The estimated price tag:  $15 billion.  And remember that today, FasTracks is at a 57% cost overrun, it has a 0.4% sales tax surcharge with no end in sight, and its completion date could be as far out as 2042.  While consultants and government workers are toiling away on their $2.8 million feasibility study, here are a few actual real life observations:

  • Colorado Springs and Denver could not even find demand to sustain a heavily subsidized bus service between the two cities that cost riders less than it would to park downtown, without even considering gas, maintenance, and time.  The FREX was shut down in 2012, as the economics were not even close to making this endeavor sustainable.
  • Nothing is going to change that fact that Colorado simply does not have the population density to support such a project – the concept is struggling to get off the ground in the largest cities in California.
  • In 2011 Transit Research published a vast amount of information about the virtual economic impossibility of high speed rail from Denver to Vail.  The detailed results of their analysis is on the website InsaneSkiTrain.com.

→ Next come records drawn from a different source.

Calculated properties

crystal & symmetry & theory & average DOS within approximately ±0.2 eV of the Fermi level [states/eV per atom] \\
\hline
Pb2GeSi5 & Cm & revPBE & 0.096 \\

Calculated properties

## In5Ga2P5As2 in R3m, -0.75% equibiaxial strain in (0001)
HSE results
volume per atom: 25 Å3/atom

## Ga3PAsN in Imm2
PET-OMAD-S (machine-learned potential) results
volume per atom: 18 Å3/atom

## GaAl3N4 in P-43m, -0.75% equibiaxial strain in (111)
PET-OMAD-S+D3(BJ) (machine-learned potential) results
volume per atom: 10 Å3/atom

## Cu2CdSiSTe2Se in Cm
LDA results
volume per atom: 23 Å3/atom

## SrScGa in P4/nmm
optPBE-vdW results
volume per atom: 29 Å3/atom

## Sc2NiSb in Amm2
AM05 results
volume per atom: 20 Å3/atom

## NaBiSn2O6 in Imm2
MACE-MPA-0 (machine-learned potential) results
volume per atom: 13 Å3/atom

## ScTi in P-3m1, 4 + 4 superlattice
LDA results
remark: doubtful
volume per atom: 19 Å3/atom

When a surface Ru atom (bonded to H and 9 Ru; level with the adsorbate-free surface's top heavy atom) beside reacted SiMe3(OEt) (split into C4H11OSi (on Ru) and CH3 (on Ru)) on Ru(0001) (clean surface) (coverage 0.99 per nm²) is calculated with PBEsol ΔSCF on r²SCAN+rVV10 geometries (remark: its lab check passed, but had no case like this; other products may be lower), the BE(Ru 3d5/2) relative to the Fermi edge with single-line experimental calibration is 279.72 eV and the Ru 3d5/2 BE shift from the substrate signal is -0.27 eV.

Thankfully, this absurd study will end in September, and hopefully with that, not a penny more of taxpayers’ dollars (or those the U.S. is borrowing from China) will be dumped into this black hole.  That’s looking unlikely, however, because somehow members of the ICS have somehow predicted that this project would be profitable, and that “ICS team members believe it is important to get started on the project as soon as possible.”

Coloradans should have no interest in being taken for a ride again, especially on an overpriced high speed train.  Colorado taxpayers have had enough of the bait and switch that bureaucrats and central planners pull time and time again.